**TEXT SEGMENT**.
There is no secret sauce to control your trading psychology on ever single trade – but you can get better at it over time. More often than not it’s the impulsive trades that become destructive to our portfolio. You know the trades we make on a whim and hope with no more than 15 seconds of analysis.
Reminds me of those late night TV infomercials. We have all seen them and I’m sure at one point or another you bought something that you never really needed right? I just hope you never bought the Snuggie (come on people, it’s a blanket with cut holes in it.) But these impulse purchases are just the same for traders – and they CAN be avoided.
Ask Yourself These Questions Now
There are lots of great tips and tricks out there on avoiding impulsive trading. However, there are five key questions that I particularly think are helpful. These questions, if asked ahead of time, help make sure logical thinking and planning are a part of the picture.
1.) When did you come up with the trading idea?
Is this a chart set-up you have been waiting to see for the last month or is this an idea you stole off a trading forum on yahoo? Avoid trades that seemingly “appear” on your radar without much analysis on your part. Off the cuff trades can be fun – but typically no profitable.
2.) What is your plan for entry/exit/adjustments?

**EXERCISE REQUIREMENTS**.
(1) Answer these questions from the text on impulsive trading.
(a) What product does the writer hope the reader never bought?
(b) How many key questions does the writer find particularly helpful?
(c) What is the second of those questions?
(2) Decide whether each statement agrees with the text on impulsive trading, and quote the words that settle it.
(a) The impulsive trades the writer describes involve no more than 15 seconds of analysis.
(b) The writer says impulse purchases by traders cannot be avoided.
(c) The writer says the key questions help most when asked after a trade is made.

**DATASET CONTENT**.

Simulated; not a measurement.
{"formula": "NaGaSeS", "space_group": "I2_12_12_1", "property": "orbital make-up of the electronic states", "method": {"name": "r²SCAN+rVV10, with Löwdin's projections of the states", "program": "our DFT code", "known_error": "In our tests on 61 crystals, our DFT code and VASP agreed within 0.05 eV on a centre and 1 point on a share nine times in ten, but another choice of orbitals often changes a share by 10 to 60% of itself, and typically moves a centre by 0.1 eV, or by 0.3 for an early metal's d and 0.7 for a metal's p."}, "notes": ["Our DFT code projects the states on free atoms' orbitals, made orthogonal by Löwdin's method, and our own script averages over energy, so counts and shares are approximate.", "A shell's centre is the mean energy of the middle 80% of its filled states, over all its element's atoms, and its marks are the means around their 10% and 90% points. Its count includes its share of the bonds, so a formally empty shell has one too.", "Energies are from the valence-band top, and states are counted down to −17 eV. A shell may have gaps between its marks, so its centre is a mean and needn't be a level. Weight in a distant band can pull a mark far out, and the centre too.", "The shares of the highest filled and the lowest empty state are means over any states that are degenerate with them. Those within 0.3 eV can differ, since a flatter band nearby can outweigh that state.", "These states are calculated without spin–orbit coupling, which would split Se 4p.", "The remaining notes are on the crystal's structure and ground state.", "The gap in r²SCAN+rVV10 is typically 20 to 30% too narrow, by our tests."], "caution": "Some of these results are doubtful; see the notes after them.", "structure": {"cell": {"a": 6.406, "b": 6.558, "c": 9.104}, "sites": [["Na", "4c", 0, 0.25, 0.0983], ["Ga", "4c", 0, 0.25, 0.6198], ["Se", "4a", 0.7006, 0, 0.25], ["S", "4b", 0.25, 0.9333, 0]], "relaxed_in": "r²SCAN+rVV10", "starting_structure": "a calculated one from the Open Quantum Materials Database"}, "values": {"filled_shells": {"Ga 4s": {"electrons_per_atom": 1.0, "centre_eV": -7.14, "lower_mark_eV": -12.9, "upper_mark_eV": -4.1}, "Ga 4p": {"electrons_per_atom": 1.7, "centre_eV": null, "lower_mark_eV": null, "upper_mark_eV": -1.5}, "Se 4p": {"electrons_per_atom": 4.7, "centre_eV": -1.68, "lower_mark_eV": -4.4, "upper_mark_eV": -0.5}, "S 3p": {"electrons_per_atom": 4.8, "centre_eV": -1.96, "lower_mark_eV": -4.8, "upper_mark_eV": -0.6}}, "shares_within_0.3_eV_of_the_valence_band_top_percent": {"Se 4p": 50, "S 3p": 46, "Ga 4p": 1, "the rest": 3}, "shares_within_0.3_eV_of_the_conduction_band_bottom_percent": {"Ga 4s": 22, "Se 4p": 10, "S 3p": 9, "Ga 4p": 1, "the rest": 58}, "shares_of_the_highest_filled_state_percent": {"Se 4p": 51, "S 3p": 47, "the rest": 2}, "shares_of_the_lowest_empty_state_percent": {"Ga 4s": 21, "Se 4p": 8, "S 3p": 6, "the rest": 65}}, "ground_state": {"method": "r²SCAN+rVV10", "program": "our DFT code", "energy_above_hull_meV_per_atom": 7, "magnetic_order": "none"}, "notes_on_the_results": {"notes": ["Part of Ga 4p lies far down, among the s bands, which pull its lower mark down to −12.2 eV, and can pull its centre too, which comes out at −5.40 eV, so neither is given as a value.", "The rest of the states lies in shells that aren't named, such as most elements' outer s, or in no orbital, as between the atoms. At the conduction-band bottom it is so large that the named shells are a poor description. Most metals' empty p shells aren't projected on, so their neighbours' counts and shares take in part of that weight."]}, "run_times": {"this_property": ["Our DFT code, r²SCAN+rVV10 single point with density of states (8 atoms, 5×5×5 k-mesh, 11×11×11 k-mesh for the density of states): 15 s on 16 vCPUs (AMD EPYC)."]}}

**RESPONSES PER TASK**.
(1)
(a) The Snuggie.
(b) Five.
(c) "What is your plan for entry/exit/adjustments?"

(2)
(a) Yes: "hope with no more than 15 seconds of analysis."
(b) No: "they CAN be avoided."
(c) No: "These questions, if asked ahead of time, help make sure logical thinking and planning are a part of the picture."